If a function has a hole, a jump, or an infinite break anywhere inside the interval, then it is not continuous on that interval. If it has a break at an endpoint, it may still be continuous on an open interval like $(a,b)$, depending on the context.

For AP Calculus AB, this distinction is useful when using the Intermediate Value Theorem, because that theorem requires continuity on a closed interval $[a,b]$.

How to identify the type of discontinuity

When students faces a graph, table, or formula, use a step-by-step process:

Check whether $f(c)$ exists.
Compute or estimate $\lim_{x\to c^-} f(x)$.
Compute or estimate $\lim_{x\to c^+} f(x)$.
Compare the one-sided limits.
Decide whether the issue is a hole, jump, or infinite behavior.

Here is a quick guide:

If the limit exists but $f(c)$ is missing or different, it is a removable discontinuity.
If both one-sided limits exist but are unequal, it is a jump discontinuity.
If values grow without bound near $c$, it is an infinite discontinuity.

Example: Suppose a graph approaches the same height from both sides at $x=4$, but there is an open circle there and no filled point. That is likely removable.

Example: Suppose a graph approaches $2$ from the left and $5$ from the right at $x=-1$. That is a jump.

Example: Suppose a graph shoots upward near $x=0$ and has a vertical asymptote. That is infinite.

Why discontinuities matter in calculus

Discontinuities are not just graph features; they affect how calculus works. Many theorems in AP Calculus AB depend on continuity.

For instance, the Intermediate Value Theorem says that if a function is continuous on $[a,b]$, then it takes every value between $f(a)$ and $f(b)$. If the function has a discontinuity, the theorem may fail.

Example: A function might start at $f(a)=1$ and end at $f(b)=5$, but if there is a jump in the middle, it may never take the value $3$. Continuity is what guarantees the “no skipping” property.

Discontinuities also affect derivatives. A function with a discontinuity at a point is not differentiable there, because differentiability requires continuity. So learning discontinuities helps students understand later topics like derivatives, chain rule behavior, and motion problems.

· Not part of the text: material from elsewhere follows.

First-principles data

DFT-PBE predicts that a neutral Se vacancy (6-fold site) in a sheet of Y2Se3 (35-atom cell) has an electron affinity of 4.54 eV.
hybrid DFT (HSE06) predicts that a 2D form of S₂SeTeZr₂ has an electron affinity of 5.11 eV.
hybrid DFT (HSE06) gives a 2D form of Cl₂O₂TiZn (remark: doubtful) an electron affinity of 4.95 eV.
vdW-DF predicts that a 2D form of orthorhombic ordered W₀.₅Mo₀.₅Te₂ [Pmma, #51] (3-layer) has an electron affinity of 3.95 eV.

In real life, continuity can represent smooth change, while discontinuity can represent sudden change, missing data, or a system switch. Calculus uses these ideas to describe and analyze both kinds of behavior.

Conclusion

Exploring types of discontinuities helps students understand exactly how and why a function can fail to be continuous. A removable discontinuity is a hole that can often be fixed, a jump discontinuity happens when left and right behavior disagree, and an infinite discontinuity happens when the function grows without bound near a point. These ideas connect directly to limits, continuity on intervals, vertical asymptotes, and important theorems like the Intermediate Value Theorem.

In AP Calculus AB, being able to identify and explain discontinuities is a core skill. When you analyze a graph or formula, always ask what happens to the limit, what happens at the point, and whether the function can be made continuous. That habit will help you throughout the course 📘.

Study Notes

Continuity at $x=c$ requires all three conditions: $f(c)$ is defined, $\lim_{x\to c} f(x)$ exists, and $\lim_{x\to c} f(x)=f(c)$.
A removable discontinuity happens when the limit exists but the function is missing the point or has the wrong value there.
A jump discontinuity happens when $\lim_{x\to c^-} f(x) \neq \lim_{x\to c^+} f(x)$.
An infinite discontinuity happens when $f(x)$ grows without bound near a point, often creating a vertical asymptote.
To classify a discontinuity, compare $f(c)$, $\lim_{x\to c^-} f(x)$, and $\lim_{x\to c^+} f(x)$.
A function continuous on $[a,b]$ must be continuous at every point in the interval, with one-sided limits used at endpoints.
Discontinuities matter because theorems like the Intermediate Value Theorem require continuity.
If a function is discontinuous at a point, it is not differentiable at that point.
Common AP Calculus AB tasks include reading graphs, simplifying formulas, and using limits to identify the type of discontinuity.